What this page tracks
This USDC whale tracker focuses on large USD Coin transfers across the supported chains and venues where USDC is used as a regulated stablecoin liquidity layer. The table is filtered for USDC, so it does not mix USDC movement with BTC, ETH, USDT, or other assets. Each row is meant to answer a narrow set of questions: which network carried the transfer, how much value moved, which side of the route has a known label, and does the movement look like an exchange flow, treasury operation, mint, burn, bridge route, custody movement, or ordinary wallet transfer?
USDC needs its own reading model because stablecoin movement often describes liquidity routing rather than direct market intent. A large USDC transfer into a labeled exchange can show that dollar liquidity reached a venue, but it does not prove that the sender bought or sold a crypto asset. A large outflow can show USDC leaving exchange infrastructure, but the destination may be a custody wallet, an institutional account, a treasury address, an OTC route, a bridge, or another operational wallet. The network matters because the same asset can move through different settlement paths depending on the chain, venue, and wallet cluster involved.

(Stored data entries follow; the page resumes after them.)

# Machine-learning estimates for materials that may not exist (not simulated directly)

monolayer antimonene contacted by NiSi2 (111)
functional: ML-r²SCAN+rVV10 with HSE06 band edges
remark: this method failed a lab check
Schottky barrier height for electrons: 0.89 eV

monolayer α-In2Se3 (octahedral In down) contacted by Ru (10-10)
functional: ML-r²SCAN+rVV10 with HSE06 band edges
remark: this method failed a lab check
Schottky barrier height for electrons: -0.04 eV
# Values estimated by a neural network for real and hypothetical materials

ML-r2SCAN with HSE06's shift run on amorphous Si0.55B0.29Al0.11Na0.05O1.72 (remark: a learned potential made the glass; this method failed a lab check) finished: real part of the refractive index at 633 nm = 1.469
ML-r2SCAN with HSE06's shift run on amorphous Hf0.48N0.32C0.2 (2.666 g/cc) (remark: a learned potential made the glass; this method failed a lab check) finished: real part of the refractive index at 633 nm = 2.68
ML-r2SCAN with HSE06's shift run on amorphous La0.41Ba0.35Ti0.13P0.11O1.5 (remark: a learned potential made the glass; this method failed a lab check) finished: real part of the refractive index at 633 nm = 1.936
ML-r2SCAN with HSE06's shift run on amorphous Si72B14Li14 oxide (remark: a learned potential made the glass; this method failed a lab check) finished: real part of the refractive index at 633 nm = 1.479
ML-r2SCAN with HSE06's shift run on amorphous Si0.57P0.43O2.21 (remark: a learned potential made the glass; this method failed a lab check) finished: real part of the refractive index at 633 nm = 1.499
ML-r2SCAN with HSE06's shift run on amorphous titanium barium oxynitride (Ba/(Ti+Ba) = 0.12, N/(N+O) = 0.29) (remark: a learned potential made the glass; this method failed a lab check) finished: real part of the refractive index at 633 nm = 2.559
ML-r2SCAN with HSE06's shift run on amorphous P0.69Hf0.23Bi0.08O2.3 (remark: a learned potential made the glass; this method failed a lab check) finished: real part of the refractive index at 633 nm = 1.682
ML-r2SCAN with HSE06's shift run on amorphous Nb0.5Ti0.35Pb0.15O2.1 (remark: a learned potential made the glass; this method failed a lab check) finished: real part of the refractive index at 633 nm = 2.276
ML-r2SCAN with HSE06's shift run on amorphous Ti42Si29Y29 oxynitride with 20% N (remark: a learned potential made the glass; this method failed a lab check) finished: real part of the refractive index at 633 nm = 2.140
ML-r2SCAN with HSE06's shift run on amorphous Pb0.61La0.39O1.2 (remark: a learned potential made the glass; this method failed a lab check) finished: real part of the refractive index at 633 nm = 2.308
ML-r2SCAN with HSE06's shift run on amorphous Zn0.56In0.28Mg0.16O1.14 (remark: a learned potential made the glass; this method failed a lab check) finished: real part of the refractive index at 633 nm = 2.069
ML-r2SCAN with HSE06's shift run on amorphous phosphorus yttrium aluminum oxynitride (Y/(P+Y+Al) = 0.23, Al/(P+Y+Al) = 0.17, N/(N+O) = 0.39) (remark: a learned potential made the glass; this method failed a lab check) finished: real part of the refractive index at 633 nm = 1.858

OnChainFlows treats USDC whale tracking as blockchain analytics. The useful part is the context around the transaction: sender, receiver, entity labels, transaction hash, token amount, USD value, flow type, network, and links into the wider dashboard. Mint and burn events are kept separate from whale wallet behavior because they describe supply-side activity before funds move through the market. Bridge and cross-chain transfers also need their own bucket. They may move liquidity between networks or venues without showing a simple change in owner intent.